- _Your goal_
According to the account of the ferry trip to the island, how late was the ferry when it arrived?

- _Extract_
###

I walked past a sort of depot where the fishing boats unload their stock, where men in rubber boots walk around with big steel hooks in their hands, or shovel ice over that day's catch. Through the window, I could see that there was one old guy hobbling along, but keeping in step with me (he couldn't, or didn't, see me) and I boggled at how different his life was from mine but how we could still walk together-ish along the same patch of ground.

I met up with Mr Shin, my head teacher, at the ferry terminal and we got our tickets and waited for the ferry, surrounded by the ancient generation - poor women in mismatched clothes carrying too-heavy loads. Bringing fish or fruit to and from the islands. Mr Shin began doing Tai-chi moves as we waited and you could almost feel a wave of peace come off him.

When the ferry finally arrived, 10 minutes late, we ran aboard, nearly outrun by the women bent double under boxes and bags.

Arriving at the island, I was happy to notice that there was no car waiting for us, and we would have to walk the narrow concrete pathways, snaking through the rice paddies, to reach the school.


The tide was out. Old fishing boats stood tilted and jaunty in the mud. Tiny happy crabs ran past us, and pure white cranes flew around us as we walked past dwellings that give new meaning to the term "ramshackle hut" - my favourite one has walls entirely made of multi-coloured doors that have been - or seem to have been - used as target practice for a rifle at some point in their existence. The island smells of fish and garbage and slowed down time and happiness mixed with desperation and tradition and the end of an era, once the new bridge is built to link the island to the mainland.

Words do not and can not do it justice.

###

- _Listed entries_
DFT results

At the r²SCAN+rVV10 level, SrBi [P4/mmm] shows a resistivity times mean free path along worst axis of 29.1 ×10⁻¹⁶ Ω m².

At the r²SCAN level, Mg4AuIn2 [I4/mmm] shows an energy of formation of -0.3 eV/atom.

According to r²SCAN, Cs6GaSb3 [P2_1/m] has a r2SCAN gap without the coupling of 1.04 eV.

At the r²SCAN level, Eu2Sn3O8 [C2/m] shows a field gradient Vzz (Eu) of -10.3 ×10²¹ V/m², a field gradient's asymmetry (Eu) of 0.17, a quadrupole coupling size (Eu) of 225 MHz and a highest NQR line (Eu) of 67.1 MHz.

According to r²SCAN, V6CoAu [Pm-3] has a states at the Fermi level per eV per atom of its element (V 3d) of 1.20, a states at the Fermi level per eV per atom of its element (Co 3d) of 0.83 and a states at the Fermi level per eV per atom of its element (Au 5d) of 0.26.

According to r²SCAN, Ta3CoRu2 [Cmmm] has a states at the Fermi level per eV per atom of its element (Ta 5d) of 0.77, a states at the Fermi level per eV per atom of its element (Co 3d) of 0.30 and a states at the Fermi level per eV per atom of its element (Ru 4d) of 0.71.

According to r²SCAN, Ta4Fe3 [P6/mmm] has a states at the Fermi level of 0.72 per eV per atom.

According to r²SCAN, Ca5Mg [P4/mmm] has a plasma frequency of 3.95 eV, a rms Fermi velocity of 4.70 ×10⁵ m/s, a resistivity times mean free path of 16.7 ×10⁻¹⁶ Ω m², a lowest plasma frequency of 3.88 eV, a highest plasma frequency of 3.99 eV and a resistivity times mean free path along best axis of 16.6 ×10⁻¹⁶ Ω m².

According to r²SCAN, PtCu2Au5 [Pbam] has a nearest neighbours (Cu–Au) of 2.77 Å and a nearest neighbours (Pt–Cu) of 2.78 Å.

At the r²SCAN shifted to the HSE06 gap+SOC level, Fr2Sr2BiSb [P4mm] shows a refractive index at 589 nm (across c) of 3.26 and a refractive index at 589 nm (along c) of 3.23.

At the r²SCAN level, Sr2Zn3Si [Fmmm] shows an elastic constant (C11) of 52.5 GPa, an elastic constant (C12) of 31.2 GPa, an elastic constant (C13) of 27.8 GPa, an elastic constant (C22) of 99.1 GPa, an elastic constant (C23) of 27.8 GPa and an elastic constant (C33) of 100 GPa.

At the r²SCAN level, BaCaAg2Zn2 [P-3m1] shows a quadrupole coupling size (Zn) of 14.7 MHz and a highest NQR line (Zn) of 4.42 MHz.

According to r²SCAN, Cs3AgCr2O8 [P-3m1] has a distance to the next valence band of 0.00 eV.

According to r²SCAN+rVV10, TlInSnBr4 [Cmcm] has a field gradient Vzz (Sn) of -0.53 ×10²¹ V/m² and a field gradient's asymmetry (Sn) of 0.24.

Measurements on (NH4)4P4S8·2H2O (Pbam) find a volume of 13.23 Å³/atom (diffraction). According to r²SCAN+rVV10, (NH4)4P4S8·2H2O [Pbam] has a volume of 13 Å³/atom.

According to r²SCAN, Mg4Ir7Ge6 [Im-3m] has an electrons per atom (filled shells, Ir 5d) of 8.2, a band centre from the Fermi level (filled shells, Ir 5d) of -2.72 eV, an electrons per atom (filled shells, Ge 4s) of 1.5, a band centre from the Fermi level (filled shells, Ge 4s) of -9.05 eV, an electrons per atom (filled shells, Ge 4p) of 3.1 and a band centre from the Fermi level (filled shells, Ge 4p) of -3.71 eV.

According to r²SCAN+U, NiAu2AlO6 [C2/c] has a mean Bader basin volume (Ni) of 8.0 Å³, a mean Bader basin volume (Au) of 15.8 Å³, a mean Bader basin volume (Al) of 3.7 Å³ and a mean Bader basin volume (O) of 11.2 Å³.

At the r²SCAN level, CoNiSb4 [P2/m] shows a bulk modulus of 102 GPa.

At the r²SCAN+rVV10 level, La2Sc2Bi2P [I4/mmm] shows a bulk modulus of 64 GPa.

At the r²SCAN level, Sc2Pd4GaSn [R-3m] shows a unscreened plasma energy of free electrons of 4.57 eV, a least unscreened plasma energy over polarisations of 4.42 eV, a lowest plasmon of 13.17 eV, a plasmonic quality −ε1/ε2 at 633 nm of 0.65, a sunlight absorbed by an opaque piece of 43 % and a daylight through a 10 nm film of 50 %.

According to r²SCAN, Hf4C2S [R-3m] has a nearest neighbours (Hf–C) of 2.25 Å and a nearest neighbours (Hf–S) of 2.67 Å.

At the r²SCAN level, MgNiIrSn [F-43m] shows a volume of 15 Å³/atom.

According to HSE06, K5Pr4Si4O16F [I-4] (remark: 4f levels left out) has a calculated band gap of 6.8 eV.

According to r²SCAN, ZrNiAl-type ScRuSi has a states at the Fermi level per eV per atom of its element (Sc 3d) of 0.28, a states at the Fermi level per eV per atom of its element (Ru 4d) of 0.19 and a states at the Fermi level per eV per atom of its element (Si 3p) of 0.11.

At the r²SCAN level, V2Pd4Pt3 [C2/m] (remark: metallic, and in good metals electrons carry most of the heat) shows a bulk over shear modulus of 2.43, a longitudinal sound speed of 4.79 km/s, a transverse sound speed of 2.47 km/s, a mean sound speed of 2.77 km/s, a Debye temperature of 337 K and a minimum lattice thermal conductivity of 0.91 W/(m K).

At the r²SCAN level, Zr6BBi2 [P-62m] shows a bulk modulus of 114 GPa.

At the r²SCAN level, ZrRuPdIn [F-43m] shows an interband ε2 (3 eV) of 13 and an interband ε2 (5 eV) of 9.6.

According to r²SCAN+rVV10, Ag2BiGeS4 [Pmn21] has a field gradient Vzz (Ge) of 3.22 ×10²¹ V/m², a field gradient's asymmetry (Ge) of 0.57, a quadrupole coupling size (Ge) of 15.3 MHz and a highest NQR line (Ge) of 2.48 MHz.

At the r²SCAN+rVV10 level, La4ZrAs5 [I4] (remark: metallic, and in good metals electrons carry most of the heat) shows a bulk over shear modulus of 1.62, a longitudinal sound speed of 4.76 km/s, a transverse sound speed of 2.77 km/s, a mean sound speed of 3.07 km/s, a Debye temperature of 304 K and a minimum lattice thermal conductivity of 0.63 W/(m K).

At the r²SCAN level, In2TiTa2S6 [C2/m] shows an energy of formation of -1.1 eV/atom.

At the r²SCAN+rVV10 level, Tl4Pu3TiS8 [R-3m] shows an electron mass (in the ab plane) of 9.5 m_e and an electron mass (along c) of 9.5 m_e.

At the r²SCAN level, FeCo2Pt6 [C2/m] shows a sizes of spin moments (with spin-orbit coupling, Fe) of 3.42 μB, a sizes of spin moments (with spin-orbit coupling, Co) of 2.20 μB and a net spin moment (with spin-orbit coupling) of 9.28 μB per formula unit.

###

- _Exercise response_
10 minutes